After a 17 hour trip via Rio Gallegos I got to El Calafate, a tiny town close to the Moreno glacier.  I spent my time there with a French girl called Virginie who doesn't speak English and a German girl called Janine who doesn't speak Spanish, I was the translator. The glacier was one of the most outlandish sights I have ever seen, it looked like something from the planet Hoth in Empire Strikes Back! It is a multi-media experience as well because you can hear the glacier cracking as it melts and the noise when a piece falls off is deafening.  Its OK though because it grows by two metres a day and this is equal to the amount that falls off and therefore it remains constant. I hope my photos justify the views! To celebrate such an amazing trip we spent the night watching a guy play guitar in a cosy pub called 'Don Diego de la Noche', worth visiting just for the name! The only blot on the experience was that some cheeky scally stole my shoes and so I am down here in Tierra del Fuego at the very start of spring in my flip-flops.
 

Perito Moreno glacier

In order to get to the worlds southernmost city it required a second sortie into Chile.  A return from homely Welsh signs to sinister German ones and an strange Croatian presence. This was OK though as it gave me a chance to leave off the dulce de leche for a while (an Argentinian obsession, its like caramel but gets put on everything, its popular all over South America but Argentina is the epicentre) although it did mean returning to a country obsessed with those caramel nuts that people flog in Leicester Square.  Go home, no one wants your nuts! My first stop in Chile was Puerto Natales, a small town on the banks of the Last Hope Sound.  It was really relaxing on Sunday and the town was dead at lunch time (probably everyone was eating their roast dinner) but later in the afternoon the front was packed with couples and families strolling along. For my part I sat and threw rocks and sticks in the water. From here I visited Punta Arenas, the only big city the Magallanes.  The most interesting sight in town is the cemetery, grandiose in a style imitating the Pere Lachaise in Paris. Some of the tombs were so elaborate that they had more ornaments inside their case than my Nan has in her front room.  I also had a lovely guest house and the owner was so nice she knocked money of my bill because I helped her to wash up! I really enjoyed both Puerto Natales and Punta Arenas, more so than perhaps anywhere else in Chile other than Pucon.

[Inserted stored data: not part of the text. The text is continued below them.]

Computed values

At the GGA-PBEsol level, B2 MgAg [Pm-3m, no. 221] shows a volume per atom of 18 Å3/atom. Experiment gives MgAg (Pm-3m) a volume of 18.16 Å³/atom (diffraction).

Calculated properties

Formula; Space group; Method; Result
Ba₂GaO₅Sc; Imma, orthorhombic; NEVPT2; "energy of the ⁴T2 crystal-field band of trivalent chromium 1.69 eV; Cr³⁺ ⁴T1(F) band energy 2.71 eV"
Hf₂S(10-10) surface; P6₃/mmc, hexagonal; r2SCAN+rVV10; E_surf 2.08 J/m2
one V atom on free-standing graphene with a six-atom hole (one ring) whose 6 rim atoms are replaced by N by HSE06+rVV10 on r2SCAN+rVV10 geometries (remark: the same calculation in r2SCAN+rVV10 missed its lab check) -> E_ads at the most favorable site, referenced to the isolated atom, positive for binding 5.61 eV, energy of the lowest-energy site referenced to the adatom on the pristine sheet -4.85 eV
the reaction H2O* → OH* + H* on Si-terminated C49-TiSi2(021) (axes a < c < b) by rev-vdW-DF2 (remark: not checked against measurements) -> Δ_rE for separately adsorbed species -1.35 eV
hydrogen adatom on unpassivated Ge(100) with dimers buckled in a p(2×2) pattern, 0.78/nm² coverage by ωB97M-V//r2SCAN+rVV10 (remark: the same calculation in r2SCAN+rVV10 missed its lab check) -> E_ad (negative values indicate attraction to the surface) -2.80 eV, binding energy relative to ½ H2 (negative = more stable than ½ H2) -0.44 eV
GeSi3 (space group No. 115), Rh_Si center, ordered alloy, 1c site with 4 Si nearest neighbors at an average distance of 2.36 Å by HSE06 (remark: unreliable, as a larger cell changes the relaxation energy greatly; this method missed its lab check on levels) -> reorganization energy for electron capture by the q = +1 defect 0.21 eV, average phonon energy ⟨ħω⟩ for electron trapping at a defect of charge +1 27 meV
the gas-phase ion-pair formation e⁻ + TaBr5 → TaBr4⁺ + Br⁻ + e⁻ by B2GP-PLYP-D3(BJ)//ωB97X-D3(BJ) (remark: not checked against measurements) -> 0 K thermochemical limit for the reaction 6.51 eV
Σ3 (110) twist grain boundary in CsCl-type RuAl by PBEsol (remark: not checked against measurements) -> work of separation 4.42 J m-2
regular Ga-O bond near the a-Al2O3/a-InGa3Zn2O8 interface, 0.9 Å into the amorphous InGa3Zn2O8 from interface 2, total charge 0, reaction: Ga-O + H2O → Ga-OH + H-O by RPBE + transition-state theory with a kT/h prefactor (remark: one path at one site in one model; not checked against measurements) -> decadic logarithm of the ZPVE-corrected rate constant of the reverse reaction in s⁻¹ at 125 °C 4.5, decadic logarithm of the ZPVE-corrected rate constant of the reverse reaction in s⁻¹ at 400 °C 8.2
cubic diamond (carbon), Cu_C center, charge 0, spin 3/2, about Td symmetry, nucleus: C with 4 C at 1.50 to 1.55 Å, 2.56 Å from the atom with the most spin, mean of 12 alike by DD-PBE0 on HSE06 geometries -> ¹³C isotropic hyperfine parameter a_iso -3.19 MHz, anisotropic ¹³C HFC A_aniso (A∥ = A_iso + 2A_aniso) 0.90 MHz, net unpaired spin inside the atomic Voronoi polyhedron 0.011 electrons
copper (Cu) (space group No. 225), hop of a single Co impurity into an adjacent Cu vacancy, jump vector (0, 0.5, 0.5) in fractional coordinates, jump length 2.53 Å by RPBE + a wind-force scattering model (remark: the same calculation in r2SCAN missed its lab check; the saddle point is unconfirmed; rough, as its electronic state may switch along the path; the functionals differ widely) -> K (= Z*_w·ρ, j ∥ jump direction, negative along the electron flow) -256 μΩ·cm
alpha-quartz SiO2 (space group P3221), Ga on Si's site next to interstitial H, net spin 1 μB at charge -1 and 0 μB at charge -2, in a metastable form at charge -1 by DD-r2SCAN (remark: one charge is never the lowest (negative U); the pair isn't bound at some charges; one vibration describes it poorly; the carrier moves to other atoms on the way, and a lower barrier may exist; such barriers missed their lab check, and real ones can be far lower) -> nonradiative hole capture barrier in the Marcus approximation, charge state -2 before capture 2.30 eV
gaseous N2H2, name: diazene by ωB97M-V//ωB97X-D3(BJ) -> E(cation//cation) − E(cation//neutral) -0.66 eV
gas-phase ligand exchange between RuF5 and AlH3 to form RuHF4 and AlH2F by CCSD(T)//ωB97X-D3(BJ) (remark: not checked against measurements; part of the path wasn't followed, so the barrier may be higher; its basis overbinds saddles with such heavy atoms, so the barrier is probably too low) -> transition-state enthalpy at 298 K (relative to the separated reactants, quartet path) -35.5 kJ/mol
(100)-(2×1) Si0.5Ge0.5 with a single H on each dimer atom, having adsorbed 3.3 HF per nm², removal of one surface atom as GeF4(g), cell area 1.23 nm² by HSE06//r2SCAN+rVV10 (remark: not checked against measurements; a rebuilt layer, which a real surface needn't reach; an upper bound; one random arrangement of the alloy) -> ΔE_removal at the most favorable site found, with any ligands drawn from the surface 5.85 eV
clean (110) surface of tungsten, reaction Zr(NMe2)4 → C8H23N4Zr* + H* (by C-H scission; Zr(NMe2)4 = tetrakis(dimethylamido)zirconium) at a full inhibitor layer of acetylacetone (enol) (bound by Hacac → C5H7O2* + ½ H2; 2.7 per nm²), supercell area of 1.48 nm² by r2SCAN+rVV10 (remark: not checked against measurements; a product has no bond to the surface, and might desorb) -> ΔE_r for forming the adsorbed products from the non-interacting reactants 0.32 eV
β-silicon carbide, Fe_i center, neutral defect with 2 unpaired electrons, concentration 1 × 10²⁰ cm⁻³, T = 300 K, RTA by PBEsol (partly with r2SCAN force constants) + T-matrix and Boltzmann transport (remark: the same calculation in r2SCAN missed its lab check; leaves out scattering by the defect's spin or reorientation; may not be converged in the phonon mesh; from a small supercell, whose images affect the defect strongly; the force constants are rough) -> cut-off frequency below which phonon modes account for 50% of the lattice heat conduction 2.0 THz, mean free path below which phonons carry 50% of the heat 1900 nm
aqueous Si–N bond cleavage in SiH(OH)2-NHSiH3 (Si3N4 cluster model) by H2O with the assistance of H3PO4, associative attack at 1 molar etchant, with 3 more water molecules included explicitly by LC-ωPBE-D3(BJ)/SMD//B3LYP-D4 (remark: this method missed its lab check; the change with temperature is unreliable; ωB97M-V's Si-N barriers are far below those from measured etch rates) -> lg(k/s⁻¹) per bond from Eyring theory at 80 °C and c(etchant) = 1 mol/L 4.4, lg(k/s⁻¹) per bond from Eyring theory at 160 °C and c(etchant) = 1 mol/L 4.0
cyclo[C(CH2CH3)CH2CH2CHCHCH]* → cyclo[C(CH2CH3)CH2CHCHCHCH]* + H* on Mo(321) by r2SCAN+rVV10//rev-vdW-DF2 (remark: the same calculation in rev-vdW-DF2 missed its lab check) -> forward activation barrier from the adsorbed reactant 0.47 eV, transition-state energy relative to the gas-phase reactant -2.93 eV
gaseous TiCl2(NH2)2, name: diamidodichlorotitanium by ωB97X-D3(BJ) -> Ti Hirshfeld charge 0.51 e, charge on each chlorine atom by Hirshfeld partitioning -0.19 e, Hirshfeld charge on each NH2 ligand -0.07 e
reaction C2H4* → 2 CH2* on Si-terminated ZrSi2(021) (axes c < a < b) by r2SCAN+rVV10//rev-vdW-DF2 (remark: not checked against measurements) -> Δ_rE for separately adsorbed species -0.14 eV
reaction [In(OH)3–OSi(OH)3]⁻(aq) + HCl(aq) (In–O cleavage, In silicate cluster model), 3 additional explicit water molecules, 1 M preassociated etchant, incoming ligand binds to the metal first by ωB97M-V/SMD//B3LYP-D4 (remark: this method missed its lab check; includes the metal's uptake of water; the metal may hold too few waters; forms with a further bridge, which can be much lower, were left out) -> Gibbs free energy of the reactant complex relative to the separated reactants at 25 °C -55.5 kJ mol⁻¹, relative Gibbs energy of TS1 (In-Cl formation, 25 °C, separated reactants taken as zero) -47.5 kJ mol⁻¹, G(first intermediate) − G(separated reactants) at 25 °C (intermediate with the bond intact and a new non-water group on the metal) -73.7 kJ mol⁻¹, ΔG‡ of TS2 (2 H transfers) measured from the separated reactants at 25 °C -37.7 kJ mol⁻¹, ΔG of the second intermediate vs. separated reactants (bond intact, new ligand other than H2O on the metal, 25 °C) -59.0 kJ mol⁻¹, free energy of the third transition state (In-O bond breaking) with respect to the isolated reactants at 25 °C -51.7 kJ mol⁻¹
gaseous SbBr2⁻, triplet, anion of: antimony dibromide by ωB97X-D3(BJ) (remark: a ground state's spin is unsure) -> Sb–Br distance (center to ligand) 2.753 Å, bond angle ∠(Br–Sb–Br) 180 deg
surface reaction SiCl2CH2CHCH2* → SiClCH2CHCH2* + Cl* on the Si-terminated PtSi(011) surface (axes b < a < c) by rev-vdW-DF2 (remark: this method missed its lab check) -> forward activation barrier from the adsorbed reactant 0.11 eV
reaction Al(CH3CH(CH2)CH3)3Cl* + Ti(N(CH3)2)2Cl* → Ti(CH3CH(CH2)CH3)(N(CH3)2)2Cl* + Al(CH3CH(CH2)CH3)2Cl* on Al-terminated Al3Ti(110) by r2SCAN+rVV10//rev-vdW-DF2 (remark: this method puts whole depositions too far uphill) -> Δ_rE for separately adsorbed species -0.10 eV
amorphous In-Zn oxide (In:Zn = 1:3), O vacancy holding two H (charge +1; as two H on metals; the missing O was bonded to 1 In and 3 Zn; nearest metals In at 1.9 Å, Zn at 2.1 Å, Zn at 2.2 Å, Zn at 2.4 Å and In at 3.3 Å) by HSE06 on r2SCAN geometries (remark: not checked against measurements; a learned potential made the glass; the structure isn't a minimum in HSE06; this form is never the stable one in HSE06) -> standard deviation σ of the entire In, Ga and H hyperfine pattern in ESR 14.1 mT, rms width of the whole ESR spectrum from In, Ga and H hyperfine coupling with the dominant nucleus omitted 2.8 mT, spin PR (fraction of the ~150-atom supercell) 0.036
gas-phase reaction Fe(dmp)2 → Fe(dmp) + dmp, dmp: 3-dimethylaminopropyl by ωB97M-V//PBE0-D3(BJ) (remark: not checked against measurements; a ground state's spin is unsure; spin-contaminated) -> ΔH_diss(298 K) of the bond 327.8 kJ mol⁻¹, reaction Gibbs energy, Δ_rG, at T = 298 K and p = 1 bar 262 kJ mol⁻¹, reaction Gibbs energy, Δ_rG, at T = 500 K and p = 1 bar 215 kJ mol⁻¹, reaction Gibbs energy, Δ_rG, at T = 700 K and p = 1 bar 168 kJ mol⁻¹
gallium(III) nitride (GaN) (space group No. 186), shear displacement of 1/3[-12-10] across the (10-10) slip plane, slip plane between atomic planes 1.84 Å apart, p = 2×10²⁰ cm⁻³ by PBEsol on r2SCAN geometries (remark: not checked against measurements) -> unstable stacking fault energy γ_usf with relaxation only normal to the slip plane 2360 mJ/m²
YNi4Si (space group No. 65), after r2SCAN structural relaxation, unit cell with c < a < b by LAK -> average carrier speed at the Fermi level 4.38 ×10⁵ m/s
the gas-phase dissociative ionization e⁻ + Ru(EtCp)(CO) → Ru(CO) + EtCp⁺ + 2 e⁻ by r2SCAN-D4//ωB97X-D3(BJ) (remark: not checked against measurements; a ground state's spin is unsure) -> 0 K thermochemical limit for the reaction 11.27 eV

And so from Punta Arenas to Ushuaia, allegedly the worlds southernmost city, but I dispute this as it doesn't have a cathedral.  Also it isn't actually that far south.  Because the world is top heavy its actually roughly the same parallel south as Scotland is north. If that makes sense. Its not even that nice a place, a small town but not as welcoming as its Chilean cousins Puerto Natales or Punta Arenas, and a bit cold (especially without shoes) but fairly relaxing. I also had fun chatting to two women in a travel agents and discussing the attributes of the Amadeus GDS. Us travel agents know how to have fun!

But tomorrow I start on a 50 hour bus ride all the way to Buenos Aires.  For just fifteen or twenty pounds more I could fly it in three hours but where is the fun in that? Good news though....apparently the thief had a conscience and handed my shoes back.  They are currently in Buenos Aires with my French friend and I will be re-united with the smelly things in just a couple of days!